The Cost of Worry

The Cost of Worry

Both bonds and stocks posted gains in May. A slight decline in interest rates combined with another month’s worth of income payments caused the overall U.S. bond market to rise by 1.7%. Major categories of stocks rose 3-5% for the month as well-known benchmarks, including the MSCI All Country World Index, continue to pursue all-time highs. Despite reasonably good returns from diversified portfolios so far this year, however, it is striking that so many Americans believe that the stock market is down from last year. The list of misbeliefs weighing on the American psyche, unfortunately, does not end there.

A recent Harris poll found, for example, that about half of Americans believe the economy is shrinking. This could not be further from the truth. In the first quarter of 2024, the gross domestic product (GDP) grew at a 1.6% annualized rate. That is lower than the prior readings of 3.4% and 4.9%, but that does not make the recent run of GDP growth any less extraordinary. Inflation-adjusted GDP is ten percent larger today than at the end of 2020. Not only are we not in a recession, but the economy continues to expand. According to that same Harris poll, about 70% of Americans believe that inflation continues to rapidly increase. Inflation peaked in June of 2022 at 9.1%, but it has come down significantly since then. The last reading showed inflation hovering around 3.4%. That is still too high for the Federal Reserve’s liking, but much lower than even two years ago.

While inflation is significantly down, it is still high enough that many Americans are experiencing strain.

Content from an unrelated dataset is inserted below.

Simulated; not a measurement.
{"property": "how strain changes a hop's barrier", "host": "bixbyite Y2O3", "formula": "Y2O3", "defect": "an interstitial Cl", "symbol": "Cl_i", "method": "Plane-wave PAW DFT, in a supercell of 160 sites with one k-point away from Γ, Gaussian smearing of 0.01 eV and no symmetry, at 0 K and without vibrations, dispersion or spin–orbit coupling. The starts are the lowest form and the highest saddle of the lowest path for long-range travel that a search with elastic bands had found in r²SCAN, without strain and with an older build. r²SCAN relaxed the atoms to 0.005 eV/Å without strain, and to 0.01 at each strain of the series. The saddle, to twice those forces, came from a minimum-mode search that tested its curvature and order once but not its ends, and was mostly followed by relaxations across that mode and our own Newton steps along it. HSE06 and PBEsol each moved the atoms again, without strain. Each method has its own lattice and elastic constants, and its cutoff's middle is 570 eV in r²SCAN, 510 eV in HSE06 and 510 eV in PBEsol. Each relaxed cell was searched for lower electronic states. A strained one starts from the unstrained structure and magnetic order, so another form may come lower under strain. Dipoles come from the stress less the perfect supercell's, averaged over the defect's own symmetry. Charged formation energies have Kumagai and Oba's correction, with r²SCAN's static permittivity and its slope in the strain. Their dipoles take the band edge's own slope, in place of the program's estimated offset. A barrier is a plain difference of energies.", "known_error": "This kind missed its check against measurements. The main methods missed five measured migration volumes, all small, by 93% of their mean size on average. Only one was in a host with a gap, germanium, where r²SCAN has the right sign but over twice the size. No saddle's anisotropy was checked.", "definitions": "Strain and stress are positive in tension. The conventional cell's a lies along x and its b in the plane of x and y, and tensors are listed as xx, yy, zz, yz, xz and xy. The elastic dipole is minus the formation energy's slope in the strain, with the atoms' chemical potentials fixed. The relaxation volume is that energy's slope in the pressure, where 1 Å³ is 6.24 meV/GPa. It's the crystal's change of volume at a fixed number of sites. A charged defect's values depend on where its electrons go, and have the Fermi level tied to the valence band's top unless they name the conduction band. Where a strain splits either edge, dipoles and slopes take its mean. The barrier is the saddle's energy over the lowest form's, which needn't lie beside it, and leaves out the defect's formation. The migration dipole is the saddle's less the mean over the lowest form's orientations, and a positive migration volume means that pressure raises the barrier. Under biaxial strain the crystal is a film on the named plane with a free face, and under uniaxial stress a bar along the named direction with free sides, both by linear elasticity. Slopes are for the printed orientation under each equivalent plane or direction. The series takes at each sign the one that lowers the energy most, as if the defect could turn, and does so for the form and the saddle separately, so it gives the easiest copy of this hop, which needn't be enough for long-range travel. The barrier's slopes hold only while a strain splits the lowest form's orientations by less than kT.", "notes": ["Another form lay within 0.15 eV of the lowest, and could fall below it under strain.", "This charge needn't be the stable one at a given Fermi level."], "host_crystal": {"space_group": "Ia-3", "a_b_c_Å": {"r²SCAN": [10.609, 10.609, 10.609], "HSE06": [10.587, 10.587, 10.587], "PBEsol": [10.544, 10.544, 10.544]}, "volume_per_atom_Å3": {"r²SCAN": 14.93, "HSE06": 14.83, "PBEsol": 14.65}, "bulk_modulus_GPa": {"r²SCAN": 149, "HSE06": 149, "PBEsol": 149}, "elastic_constants_in_r²SCAN_GPa": {"C11": 223, "C12": 112, "C44": 75}, "band_gap_eV": {"r²SCAN": 4.67, "HSE06": 5.69, "PBEsol": 4.12}, "gap_under_pressure_meV_per_GPa": {"r²SCAN": 27.2, "HSE06": 28.9, "PBEsol": 25.6}}, "lowest_form": {"charge": -1, "net_spin_μB": 0, "structure_in_r²SCAN": {"point_group_within_0.1_Å": "1", "in_words": "One Cl has 2 Y at 2.44 to 2.49 Å, 2 Y at 2.69 to 2.79 Å, 1 O at 2.71 Å and 1 O at 2.93 Å, and lies 0.61 Å from a site of O, which in the perfect crystal has 4 neighbours at a mean 2.28 Å. One O lies between the sites, with 4 Y at 2.23 to 2.28 Å and 2 O at 2.64 to 2.67 Å. The host's other largest moves are Y by 0.53 Å, Y by 0.38 Å, O by 0.35 Å and Y by 0.33 Å.", "nearest_atoms_Å": ["Cl 1.25 0.51 -0.07", "O -1.25 -0.51 0.07", "Y -2.63 -1.93 1.10", "Y -2.57 0.80 -1.24", "Y -0.46 0.89 1.68", "Y 0.06 -1.66 -1.38", "Y 2.92 0.96 -1.80", "O -1.35 -3.08 -0.50", "O -1.91 -0.47 2.66", "Y 2.61 -1.38 1.27", "O 3.96 -0.55 -0.42"]}, "Bader_charges_and_volumes_in_r²SCAN": "Cl -0.77 e and 21.1 Å³; O -1.41 e and 13.0 Å³; the perfect host's O -1.47 e and 16.2 Å³; the perfect host's Y +2.21 e and 12.9 Å³", "elastic_dipole_eV": {"r²SCAN": [16.9, 15.5, 19.1, 0.8, -8.4, 2.8], "HSE06": [17.3, 15.8, 19.5, 0.7, -8.4, 2.8], "PBEsol": [15.8, 14.6, 18.0, 0.8, -8.0, 2.7]}, "relaxation_volume_Å3": {"r²SCAN": 18.4, "HSE06": 18.8, "PBEsol": 17.4}, "relaxation_volume_with_the_Fermi_level_at_the_conduction_band_Å3": {"r²SCAN": 14.1, "HSE06": 14.2, "PBEsol": 13.3}}, "saddle": {"charge": -1, "net_spin_μB": 0, "structure_in_r²SCAN": {"point_group_within_0.1_Å": "1", "in_words": "One Cl has 4 Y at 2.54 to 2.73 Å and 2 O at 2.84 to 2.92 Å, and lies 0.29 Å from a site of O, which in the perfect crystal has 4 neighbours at a mean 2.28 Å. One O lies between the sites, with 2 Y at 2.07 to 2.14 Å and 2 Y at 2.73 to 2.80 Å. One O lies between the sites, with 3 Y at 2.13 to 2.30 Å. A site of O, which in the perfect crystal has 4 neighbours at a mean 2.28 Å, is empty, with 4 Y at 2.20 to 2.36 Å from its middle. The host's other largest moves are O by 0.37 Å, Y by 0.36 Å, Y by 0.36 Å and O by 0.32 Å.", "nearest_atoms_Å": ["O -1.17 0.78 -0.20", "O 0.23 -1.47 -0.42", "Cl 1.56 1.27 0.38", "Y -2.17 0.58 1.60", "Y 0.31 -2.22 1.56", "Y 0.34 0.37 -1.66", "Y -1.97 -1.78 -1.02", "Y 3.44 0.45 1.88", "O -1.17 1.95 -2.52", "O -3.45 1.95 0.14", "Y 0.80 3.30 1.82", "Y -2.06 3.24 -0.98", "Y 3.26 2.84 -1.08", "O 2.17 1.89 3.17"]}, "Bader_charges_and_volumes_in_r²SCAN": "Cl -0.78 e and 22.4 Å³; O -1.40 e and 14.6 Å³; O -1.42 e and 14.6 Å³", "elastic_dipole_eV": {"r²SCAN": [17.5, 16.9, 23.1, -0.7, 2.7, -1.9], "HSE06": [17.9, 17.5, 23.4, -0.5, 2.6, -2.0], "PBEsol": [16.7, 16.1, 22.1, -0.7, 2.5, -1.9]}, "relaxation_volume_Å3": {"r²SCAN": 20.6, "HSE06": 21.1, "PBEsol": 19.7}, "relaxation_volume_with_the_Fermi_level_at_the_conduction_band_Å3": {"r²SCAN": 16.3, "HSE06": 16.4, "PBEsol": 15.6}}, "hop": {"largest_moves_between_its_ends": "O by (0.3, 2.5, 0.0) Å, O by (-2.4, 0.1, 0.0) Å and Cl by (0.8, -0.9, 0.0) Å", "barrier_eV": {"r²SCAN": 1.91, "HSE06": 1.94, "PBEsol": 1.88}, "migration_dipole_eV": {"r²SCAN": [0.4, -0.2, 5.9, -0.7, 2.7, -1.9], "HSE06": [0.4, 0.0, 5.9, -0.5, 2.6, -2.0], "PBEsol": [0.5, -0.1, 5.9, -0.7, 2.5, -1.9]}, "migration_volume_Å3": {"r²SCAN": 2.2, "HSE06": 2.2, "PBEsol": 2.3}, "slopes_of_the_barrier": {"meV_per_%_of_biaxial_strain": {"(0 0 1)": {"r²SCAN": 58, "HSE06": 54, "PBEsol": 56}, "(0 1 0)": {"r²SCAN": -65, "HSE06": -63, "PBEsol": -66}, "(1 0 0)": {"r²SCAN": -53, "HSE06": -55, "PBEsol": -53}}, "meV_per_%_of_strain_under_uniaxial_stress": {"[1 1 0]": {"r²SCAN": 46, "HSE06": 46, "PBEsol": 45}, "[1 -1 0]": {"r²SCAN": 1, "HSE06": -3, "PBEsol": 0}, "[1 0 -1]": {"r²SCAN": 6, "HSE06": 6, "PBEsol": 3}, "[1 0 1]": {"r²SCAN": -58, "HSE06": -57, "PBEsol": -56}, "[0 1 -1]": {"r²SCAN": -29, "HSE06": -28, "PBEsol": -29}, "[0 1 1]": {"r²SCAN": -13, "HSE06": -16, "PBEsol": -13}}}, "classical_rates_with_an_assumed_prefactor_of_1e13_per_s": {"at_400_°C": {"log10_of_hops_per_s": {"r²SCAN": -1.3, "HSE06": -1.5, "PBEsol": -1.1}, "factor_at_1_GPa_of_pressure": {"r²SCAN": 0.79, "HSE06": 0.79, "PBEsol": 0.78}, "range_of_the_methods_in_decades": 0.4}}}, "agreement_of_the_methods": "Each of the defect's volumes and slopes has 3 methods. Of the 12 that aren't close to zero, they agree on every sign, and their range is a median 6% of the largest size.", "series_in_r²SCAN": {"hydrostatic_pressure": {"volume_change_%": [-1.5, 0.0, 1.5], "pressure_GPa": [2.31, 0.0, -2.16], "lowest_form": {"mean_distance_from_Cl_to_its_3_nearest_Y_Å": [2.531, 2.539, 2.547]}, "saddle": {"mean_distance_from_Cl_to_its_4_nearest_Y_Å": [2.594, 2.604, 2.615]}, "barrier_eV": [1.943, 1.912, 1.882]}, "biaxial_strain_on_(0 0 1)_unless_another_is_named": {"strain_%": [-2.0, -1.0, 0.0, 1.0, 2.0], "stress_GPa": [-4.7, -2.29, 0.0, 2.16, 4.2], "volume_change_per_unit_strain": 0.99, "lowest_form": {"plane": ["(0 0 1)", "(0 0 1)", null, "(0 1 0)", "(0 1 0)"], "mean_distance_from_Cl_to_its_3_nearest_Y_Å": [2.539, 2.538, 2.539, 2.549, 2.561]}, "saddle": {"plane": ["(0 0 1)", "(0 0 1)", null, "(0 1 0)", "(0 1 0)"], "mean_distance_from_Cl_to_its_4_nearest_Y_Å": [2.597, 2.6, 2.604, 2.617, 2.631]}, "barrier_eV": [1.816, 1.879, 1.912, 1.874, 1.821]}, "uniaxial_stress_along_[1 1 0]_unless_another_is_named": {"strain_%": [-1.0, 0.0, 1.0], "stress_GPa": [-1.81, 0.0, 1.76], "volume_change_per_unit_strain": 0.4, "lowest_form": {"direction": ["[1 0 1]", null, "[1 0 -1]"], "mean_distance_from_Cl_to_its_3_nearest_Y_Å": [2.542, 2.539, 2.55]}, "saddle": {"direction": ["[1 1 0]", null, "[1 0 1]"], "mean_distance_from_Cl_to_its_4_nearest_Y_Å": [2.602, 2.604, 2.615]}, "barrier_eV": [1.952, 1.912, 1.966]}}, "run_times": ["r²SCAN relaxation and search for lower states of the perfect supercell, in the DFT code (160 atoms): 117 s on 16 vCPUs (AMD EPYC).", "r²SCAN relaxation and search for lower states, in the DFT code (161 atoms): 217 s on 16 vCPUs (AMD EPYC).", "r²SCAN relaxations and searches for lower states under strain of the perfect supercell, in the DFT code, 6 runs (160 atoms): 205 to 550 s each on 16 vCPUs (AMD EPYC).", "r²SCAN relaxations and searches for lower states under strain, in the DFT code (161 atoms): 1,036 s on 16 vCPUs (AMD EPYC).", "r²SCAN saddle search and search for lower states, in the DFT code (161 atoms): 611 s on 16 vCPUs (AMD EPYC).", "r²SCAN saddle searches and searches for lower states under strain, in the DFT code (161 atoms): 1,621 s on 16 vCPUs (Intel Xeon).", "HSE06 relaxation and search for lower states of the perfect supercell, in the DFT code (160 atoms): 39 s on one H200.", "HSE06 relaxation and search for lower states, in the DFT code (161 atoms): 35 s on one H200.", "HSE06 saddle search and search for lower states, in the DFT code (161 atoms): 39 s on one H200.", "PBEsol relaxation and search for lower states of the perfect supercell, in the DFT code (160 atoms): 136 s on 8 vCPUs (AMD EPYC).", "PBEsol relaxation and search for lower states, in the DFT code (161 atoms): 164 s on 8 vCPUs (Intel Xeon).", "PBEsol saddle search and search for lower states, in the DFT code (161 atoms): 131 s on 8 vCPUs (AMD EPYC)."]}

But if Americans feel a strain from inflation, wouldn’t they also celebrate the availability of jobs? Unfortunately, about half of Americans believe that the unemployment rate is at a 50-year high at a time when the U.S. labor market has become the envy of the world. In truth, the unemployment rate is very near a 50-year low and the economy continues to add jobs every month.

Economic data doesn’t just look good in the U.S. Economists have become more bullish on the rest of 2024, both here and abroad. Recent updates from both the International Monetary Fund and the Organization for Economic Co-operation and Development both predict global GDP will rise by an inflation-adjusted 3.2% this year with similar economic growth through 2025 as well. In another reflection of that economic optimism, a recent survey update from the World Economic Forum now shows that only 17% of respondents expect a weaker global economy this year, a big improvement from the previous month where some weakening was predicted by over half of the survey participants.

All told, there seems to be a disconnect between the state of the economy and how people feel about it. Some have even called the phenomenon a “vibecession”, a paradox between hard data and sentiment. Given the significant amount of new positive data, we are hopeful the mood will begin to improve.